Top of Text

As a young girl leaping barefoot from rock to rock, I learned that I didn't fall in the creek when I trusted my body. Deliberate thinking wasn't necessary – in my endless hours of exploring my neighborhood creek with my little dog, my body would effortlessly find footholds and handholds in the rocks and boulders. My bare feet knew intuitively where to go.

Later, as a PhD student in philosophy, I gravitated to the formal study of that phenomenon unfolding between my body and the creek: I entered the world of phenomenology. Then, as a professional philosopher, I specialized in a radical interdisciplinary area called Embodied Cognition that overturns the centuries-old Western notion that the mind and body are two separate things. Instead, it argues, the mind IS the body – or more precisely, the mind is the body-world relationship. Our bodies are in an ongoing, dynamic interaction, like a conversation, with the world around us that either limits or enhances our capacity to think and act.

I left academia to apply my understanding of this body-world relationship to public engagement on climate change. As an educator and community organizer for 10 years, I drew on social psychology to create high-trust learning environments in which participants could overcome their psychological barriers to climate engagement. But I hit a wall: the voluntaristic theory of change of many liberal climate activists. The way out of the crisis was "simple" – everyone should just wake up, understand how much trouble we're in, and take action. But I saw this wasn't enough.

In organizational consulting, I realized that unacknowledged power dynamics were like the rocks and boulders in my childhood creek – shaping people's behavior more than any values or principles. To access real change in teams, I needed to gently awaken interconnectedness and trust. But it was painful to see how these deeper shifts would then threaten the status quo, which often requires people to suppress their true feelings and conform.

Finally, I stopped shifting gears and sat down face to face with myself. It took 1.5 years of somatic trauma healing work to bring me into contact with the incredible flow of moment-by-moment truth-telling inside my body – things I used to ignore, like the clenching of my stomach muscles or the way I would hold my breath when stressed. These somatic sensations were my body talking to me, and listening to them was completely transformative. Once I discovered this, I couldn’t stop – I took a deep dive into practitioner training, and here I am.

Bottom of Text

▸ **Problem requirements**
Using the passage on the body-world relationship, give short answers to these:
(a) Which interdisciplinary area did the narrator specialize in as a professional philosopher?
(b) For how many years did the narrator work as an educator and community organizer?
(c) How long did the somatic trauma healing work take to bring the narrator into contact with the "moment-by-moment truth-telling" inside the body?

Top of Data below

{"quantity": "reverse barrier", "definition": "The energy of the saddle less that of the path's end.", "eV": {"r²SCAN+rVV10": 1.69, "HSE06-D3(BJ)": 1.67, "rev-vdW-DF2": 1.54, "RPBE": 1.56, "ωB97M-V on a cluster": 1.83}, "agreement": "The slab's 3 methods with dispersion span 0.15 eV, or 9% of r²SCAN+rVV10's value.", "zero_point_term_to_add_eV": {"r²SCAN+rVV10": -0.04}}, {"quantity": "adsorption energy", "definition": "The energy of the path's start less that of the reactants apart. It's negative where the gas binds, before it reacts. Only places near the reacting sites were searched.", "eV": {"r²SCAN+rVV10": -0.41, "HSE06-D3(BJ)": -0.3, "rev-vdW-DF2": -0.34, "RPBE": 0.0, "ωB97M-V on a cluster": -0.33}, "agreement": "The slab's 3 methods with dispersion agree on the sign, and span 0.11 eV, or 27% of r²SCAN+rVV10's value.", "zero_point_term_to_add_eV": {"r²SCAN+rVV10": 0.05}}, {"quantity": "reaction energy", "definition": "The energy of the path's end less that of the reactants apart. It's negative where the step releases energy. The product is the minimum in which this path ends, and may not be the lowest.", "eV": {"r²SCAN+rVV10": -0.66, "HSE06-D3(BJ)": -0.41, "rev-vdW-DF2": -0.51, "RPBE": -0.1, "ωB97M-V on a cluster": -0.57}, "agreement": "The slab's 3 methods with dispersion agree on the sign, and span 0.25 eV, or 38% of r²SCAN+rVV10's value. RPBE, without dispersion, has the same sign as r²SCAN+rVV10.", "zero_point_term_to_add_eV": {"r²SCAN+rVV10": 0.01}}], "rate_constants": {"about": "log₁₀ of rates in s⁻¹ over one saddle at one site, by harmonic transition-state theory. Each takes its method's energies, and r²SCAN+rVV10's quantum vibrations of the atoms that the zero-point terms cover, with those under 50 cm⁻¹ raised to that. The spread is that of the methods with dispersion. It isn't the whole error, since tunnelling, other paths, anharmonic motion and the other atoms' entropy are left out. None is given where a barrier is too low for the theory, or from a molecule that the method binds by under 3kT. They haven't been checked against measurements, and aren't rates of growth or etching.", "tables": [{"of": "From the gas over the saddle. It's for a free site and an ideal gas at 1 Torr, and holds while adsorbed molecules mostly desorb again. None is given where they would mostly fill the site.", "rates": [{"celsius": 25, "log10_per_second": {"r²SCAN+rVV10": -13.8, "HSE06-D3(BJ)": -17.7, "rev-vdW-DF2": -13.9, "RPBE": -21.0, "ωB97M-V on a cluster": -17.7}, "spread_in_decades": 3.9}, {"celsius": 250, "log10_per_second": {"r²SCAN+rVV10": -6.6, "HSE06-D3(BJ)": -8.9, "rev-vdW-DF2": -6.7, "RPBE": -10.7, "ωB97M-V on a cluster": -8.8}, "spread_in_decades": 2.3}, {"celsius": 600, "log10_per_second": {"r²SCAN+rVV10": -2.7, "HSE06-D3(BJ)": -4.0, "rev-vdW-DF2": -2.7, "RPBE": -5.2, "ωB97M-V on a cluster": -4.0}, "spread_in_decades": 1.3}]}, {"of": "From the path's start over the saddle. The molecule can desorb instead, so this doesn't rank gases by how readily they react.", "rates": [{"celsius": 25, "log10_per_second": {"r²SCAN+rVV10": -10.7, "HSE06-D3(BJ)": -12.9, "rev-vdW-DF2": -9.6, "RPBE": null, "ωB97M-V on a cluster": -13.3}, "spread_in_decades": 3.7}, {"celsius": 250, "log10_per_second": {"r²SCAN+rVV10": -0.9, "HSE06-D3(BJ)": -2.2, "rev-vdW-DF2": -0.3, "RPBE": null, "ωB97M-V on a cluster": -2.4}, "spread_in_decades": 2.1}, {"celsius": 600, "log10_per_second": {"r²SCAN+rVV10": 4.2, "HSE06-D3(BJ)": 3.5, "rev-vdW-DF2": 4.6, "RPBE": null, "ωB97M-V on a cluster": 3.4}, "spread_in_decades": 1.2}]}, {"of": "Backwards from the path's end over the saddle.", "rates": [{"celsius": 25, "log10_per_second": {"r²SCAN+rVV10": -15.2, "HSE06-D3(BJ)": -14.8, "rev-vdW-DF2": -12.7, "RPBE": -13.0, "ωB97M-V on a cluster": -17.6}, "spread_in_decades": 4.9}, {"celsius": 250, "log10_per_second": {"r²SCAN+rVV10": -3.0, "HSE06-D3(BJ)": -2.8, "rev-vdW-DF2": -1.6, "RPBE": -1.8, "ωB97M-V on a cluster": -4.4}, "spread_in_decades": 2.8}, {"celsius": 600, "log10_per_second": {"r²SCAN+rVV10": 3.5, "HSE06-D3(BJ)": 3.6, "rev-vdW-DF2": 4.3, "RPBE": 4.2, "ωB97M-V on a cluster": 2.6}, "spread_in_decades": 1.7}]}]}, "notes": ["A separate search over sites and conformers found no product of this equation alone that lies more than 0.05 eV below this path's."], "states": {"about": "All of these are r²SCAN+rVV10's, unless a key names another method. An atom's number is its place in the cell, and a bonded neighbour is any atom within about 1.3 times the sum of the covalent radii, which at a saddle can be a mere contact. Energies count from the surface before the step, with any arriving gas far away. An imaginary wavenumber is from DFT's curvature along a direction that the optimiser's model gave, so its size is roughly a lower limit. One under about 200 cm⁻¹ is only rough, as these forces ripple with the grid, and in tests such values were up to about 55% larger than our DFT code's. Stiff vibrations are the harmonic ones above 1300 cm⁻¹, of the atoms around the reacting bonds alone. A slab's gap and edges are those of the whole thin slab at its k-points, surface states and underside included, so they aren't the material's own. Those points omit Γ, so they can overstate even the slab's gap, and serve only to compare states. Where a molecule has no bound empty level, its LUMO is a state of its box. The dipole is the whole cell's, and is positive where its positive end is on top. Bader's charges are left out where their basins were doubtful, and on a slab with covalent bonds between like atoms, where their signs can mislead. Hirshfeld's are on another scale, and are usually several times smaller.", "in_order": [{"state": "the surface before the step", "is": "a minimum", "lengths_Å": {"Si49–Ge48": 2.39}, "bonded_neighbours_Å": {"Ge48": "Si49 2.39, Si56 2.39, Si33 2.40, Si36 2.41", "Si49": "F73 1.60, Si41 2.35, Si52 2.42, Ge48 2.39"}, "hirshfeld_charges_e": {"Ge48": -0.03, "Si49": 0.2}, "gap_eV": {"r²SCAN+rVV10": 1.43, "HSE06-D3(BJ)": 1.88}, "band_edges_from_the_vacuum_eV": {"r²SCAN+rVV10": {"highest_filled": -6.74, "lowest_empty": -5.31}, "HSE06-D3(BJ)": {"highest_filled": -7.11, "lowest_empty": -5.23}}, "dipole_e_Å": -1.01}, {"state": "the arriving gas", "is": "a molecule of HF", "lengths_Å": {"F81–H82": 0.92}, "stiff_vibrations_per_cm": [4055], "bonded_neighbours_Å": {"F81": "H82 0.92", "H82": "F81 0.92"}, "hirshfeld_charges_e": {"F81": -0.22, "H82": 0.22}, "homo_lumo_gap_eV": {"r²SCAN+rVV10": 9.72, "HSE06-D3(BJ)": 10.73}}, {"state": "the path's start", "is": "a minimum", "energy_eV": -0.41, "lengths_Å": {"Si49–F81": 3.55, "Ge48–H82": 3.28, "F81–H82": 0.93, "Si49–Ge48": 2.39}, "stiff_vibrations_per_cm": [3841], "bonded_neighbours_Å": {"Ge48": "Si56 2.38, Si49 2.39, Si33 2.39, Si36 2.40", "Si49": "F73 1.60, Si41 2.35, Si52 2.42, Ge48 2.39", "F81": "H82 0.93", "H82": "F81 0.93"}, "hirshfeld_charges_e": {"Ge48": -0.03, "Si49": 0.2, "F81": -0.17, "H82": 0.18}, "gap_eV": {"r²SCAN+rVV10": 1.44, "HSE06-D3(BJ)": 1.89}, "dipole_e_Å": -0.87}, {"state": "the saddle", "is": "a saddle", "energy_eV": 1.03, "lengths_Å": {"Si49–F81": 1.89, "Ge48–H82": 1.99, "F81–H82": 1.04, "Si49–Ge48": 2.83}, "angles_deg": {"H82–F81–Si49": 88, "Ge48–Si49–F81": 74, "F81–H82–Ge48": 150, "Si49–Ge48–H82": 48}, "imaginary_wavenumber_per_cm": 340, "stiff_vibrations_per_cm": [2040], "bonded_neighbours_Å": {"Ge48": "Si36 2.39, Si56 2.40, Si33 2.41, Si49 2.83", "Si49": "F73 1.63, F81 1.89, Si41 2.35, Si52 2.40, Ge48 2.83", "F81": "H82 1.04, Si49 1.89", "H82": "F81 1.04"}, "hirshfeld_charges_e": {"Ge48": -0.07, "Si49": 0.25, "F81": -0.05, "H82": 0.11}, "gap_eV": {"r²SCAN+rVV10": 1.33, "HSE06-D3(BJ)": 1.76}, "dipole_e_Å": -0.94}, {"state": "the path's end", "is": "a minimum", "energy_eV": -0.66, "lengths_Å": {"Si49–F81": 1.59, "Ge48–H82": 1.54, "F81–H82": 2.27, "Si49–Ge48": 3.55}, "stiff_vibrations_per_cm": [2044], "bonded_neighbours_Å": {"Ge48": "H82 1.54, Si33 2.37, Si56 2.38, Si36 2.38", "Si49": "F81 1.59, F73 1.61, Si52 2.39, Si41 2.41", "F81": "Si49 1.59", "H82": "Ge48 1.54"}, "hirshfeld_charges_e": {"Ge48": 0.03, "Si49": 0.34, "F81": -0.17, "H82": -0.07}, "gap_eV": {"r²SCAN+rVV10": 1.54, "HSE06-D3(BJ)": 1.99}, "dipole_e_Å": -1.05}]}, "structures": {"about": "Positions in Å of the reacting groups and the atoms that hold them, with the vacuum along +z. The minima and saddles are r²SCAN+rVV10's.", "the path's start": "Si33 -0.02 5.46 12.45; Si36 2.73 2.71 12.24; Si41 4.13 6.74 13.73; Ge48 1.41 4.04 13.74; Si49 3.26 4.94 14.95; Si52 4.95 3.21 14.92; Si56 0.50 2.19 14.92; F73 2.90 5.30 16.47; F81 -0.09 5.31 16.09; H82 -0.11 4.53 16.60", "the saddle": "Si33 -0.01 5.42 12.45; Si36 2.74 2.74 12.28; Si41 4.16 6.77 13.73; Ge48 1.46 4.08 13.80; Si49 3.67 5.04 15.26; Si52 5.02 3.09 14.94; Si56 0.49 2.18 14.90; F73 4.54 5.53 16.54; F81 2.18 5.20 16.41; H82 1.60 4.82 15.64", "the path's end": "Si33 -0.08 5.46 12.37; Si36 2.73 2.71 12.22; Si41 4.20 6.74 13.87; Ge48 1.29 3.99 13.62; Si49 4.00 5.11 15.63; Si52 5.10 3.09 14.99; Si56 0.49 2.19 14.97; F73 5.13 5.59 16.68; F81 2.70 5.05 16.55; H82 2.24 4.96 14.33"}, "run_times": ["search for the step's paths with the learned potential PET-MAD and D3(BJ) (82 atoms): 1,727 s on 16 vCPUs (AMD EPYC).", "starts for a second search with the learned potential PET-MAD and D3(BJ) (82 atoms): 374 s on 8 vCPUs (AMD EPYC).", "searches for saddles and their ends with a learned potential, and not DFT (82 atoms): 80 s on one shared H100.", "single points on a second search's paths with the learned potential PET-MAD and D3(BJ) (82 atoms): 28 s on 4 vCPUs (AMD EPYC).", "search for the lowest product with the learned potential PET-MAD and D3(BJ) (82 atoms): 161 s on 16 vCPUs (Intel Xeon).", "first guesses at the step's saddles with the learned potential PET-MAD and D3(BJ) (82 atoms): 227 s on 16 vCPUs (AMD EPYC).", "relaxations with a learned potential, and not DFT (82 atoms): 25 s on one shared H100.", "checks of the proposed structures with the learned potential PET-MAD and D3(BJ) (82 atoms): 24 s on 8 vCPUs (AMD EPYC).", "single points of a molecule or a capped cluster in HSE06-D3(BJ), ωB97M-V, r²SCAN+rVV10, in a triple-zeta basis, in PySCF, 4 runs (25 to 27 atoms): 247 to 366 s each on 16 vCPUs (AMD EPYC, Intel Xeon).", "single points of a molecule or a capped cluster in HSE06-D3(BJ), ωB97M-V, r²SCAN+rVV10, in a triple-zeta basis, in PySCF (2 atoms): 10 s on 8 vCPUs (AMD EPYC)."]}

Bottom of Data below

▸ **Result**
(a) Embodied Cognition
(b) 10 years
(c) 1.5 years